Stopping API Abuse: Migrating from Fixed Window to Redis Sliding Window (Lua Implementation)

At 00:00:01, our database CPU spiked to 98%. We were supposed to have strict API Rate Limiting in place—capped at 1,000 requests per minute. Yet, monitoring logs showed nearly 2,000 requests slipping through in a localized 2-second window. The culprit wasn't a DDoS attack; it was a fundamental flaw in our initial "Fixed Window" implementation. The counter reset exactly at the minute mark, allowing savvy users (and bots) to exhaust their quota at 00:00:59 and immediately start a new batch at 00:01:00. This created a "thundering herd" effect that our backend wasn't scaled to handle.

The Flaw in Fixed Window Counters

Our environment runs on a cluster of Node.js microservices backed by Redis Cluster. We serve approximately 15,000 requests per second (RPS) during peak hours. The initial defense strategy was simple: efficient, low-latency Traffic Control using Redis string counters.

The logic was straightforward: INCR key:user_id:minute_timestamp. If the result > limit, reject. While this is O(1) and extremely memory-efficient, it ignores the granularity of time. It treats 12:00:59 and 12:01:00 as completely separate buckets, effectively allowing a user to double their throughput if they time their bursts across the boundary. In a high-stakes environment where Backend Security is paramount, this margin of error is unacceptable.

Production Log Analysis:
Timestamp 12:00:59.800 -> User X Requests: 998/1000 (Allowed)
Timestamp 12:01:00.100 -> User X Requests: 50/1000 (Allowed)
Result: 1048 requests in 300ms. Database connection pool exhausted.

PROBLEM ▸ According to the article on migrating API rate limiting to a Redis sliding window, approximately how many requests per second does the environment serve during peak hours?

GIVEN DATA ▸
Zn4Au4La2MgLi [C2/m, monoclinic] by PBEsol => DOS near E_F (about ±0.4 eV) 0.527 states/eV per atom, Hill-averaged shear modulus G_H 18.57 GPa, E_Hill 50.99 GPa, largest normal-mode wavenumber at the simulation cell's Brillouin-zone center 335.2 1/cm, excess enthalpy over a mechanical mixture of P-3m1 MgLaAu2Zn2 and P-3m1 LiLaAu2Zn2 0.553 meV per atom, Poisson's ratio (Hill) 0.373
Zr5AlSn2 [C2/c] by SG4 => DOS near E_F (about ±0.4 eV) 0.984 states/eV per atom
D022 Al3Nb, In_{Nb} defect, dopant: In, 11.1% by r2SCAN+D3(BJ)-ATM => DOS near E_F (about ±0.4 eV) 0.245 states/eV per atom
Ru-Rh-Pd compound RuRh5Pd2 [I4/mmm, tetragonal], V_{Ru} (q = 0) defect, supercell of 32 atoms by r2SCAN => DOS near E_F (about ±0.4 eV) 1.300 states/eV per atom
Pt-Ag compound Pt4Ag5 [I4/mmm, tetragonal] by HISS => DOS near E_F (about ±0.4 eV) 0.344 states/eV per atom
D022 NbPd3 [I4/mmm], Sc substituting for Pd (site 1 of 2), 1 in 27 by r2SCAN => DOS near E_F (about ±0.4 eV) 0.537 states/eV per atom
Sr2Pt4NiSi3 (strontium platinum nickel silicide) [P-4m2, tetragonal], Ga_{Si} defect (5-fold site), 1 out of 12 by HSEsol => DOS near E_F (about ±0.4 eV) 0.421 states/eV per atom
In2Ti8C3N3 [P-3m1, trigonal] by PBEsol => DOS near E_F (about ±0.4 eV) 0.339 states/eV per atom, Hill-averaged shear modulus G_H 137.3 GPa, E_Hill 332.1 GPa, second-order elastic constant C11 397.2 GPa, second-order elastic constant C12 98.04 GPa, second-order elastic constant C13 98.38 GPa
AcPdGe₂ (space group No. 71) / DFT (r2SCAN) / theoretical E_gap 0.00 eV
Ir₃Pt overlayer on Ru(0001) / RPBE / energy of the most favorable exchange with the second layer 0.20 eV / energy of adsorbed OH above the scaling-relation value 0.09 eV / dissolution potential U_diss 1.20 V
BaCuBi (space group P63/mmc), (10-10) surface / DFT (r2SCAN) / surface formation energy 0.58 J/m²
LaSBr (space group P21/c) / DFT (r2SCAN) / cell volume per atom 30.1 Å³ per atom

...

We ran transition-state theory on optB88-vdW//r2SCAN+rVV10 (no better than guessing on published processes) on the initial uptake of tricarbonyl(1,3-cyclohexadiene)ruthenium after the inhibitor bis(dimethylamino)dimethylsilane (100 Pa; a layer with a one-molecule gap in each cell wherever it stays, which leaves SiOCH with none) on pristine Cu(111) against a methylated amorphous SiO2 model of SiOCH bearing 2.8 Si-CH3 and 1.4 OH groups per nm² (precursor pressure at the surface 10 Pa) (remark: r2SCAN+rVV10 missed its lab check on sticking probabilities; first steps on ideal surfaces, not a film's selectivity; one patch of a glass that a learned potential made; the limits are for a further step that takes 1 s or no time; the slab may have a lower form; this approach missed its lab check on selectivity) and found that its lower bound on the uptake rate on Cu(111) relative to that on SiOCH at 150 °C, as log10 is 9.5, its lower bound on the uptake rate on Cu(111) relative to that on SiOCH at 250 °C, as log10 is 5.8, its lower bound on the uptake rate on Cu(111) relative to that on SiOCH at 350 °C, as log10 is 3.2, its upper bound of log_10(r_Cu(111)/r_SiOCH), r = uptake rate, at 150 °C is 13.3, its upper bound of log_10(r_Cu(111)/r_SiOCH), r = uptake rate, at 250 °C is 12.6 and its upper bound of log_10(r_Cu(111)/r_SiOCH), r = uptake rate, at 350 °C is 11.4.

TASK SOLUTION ▸ Approximately 15,000 requests per second.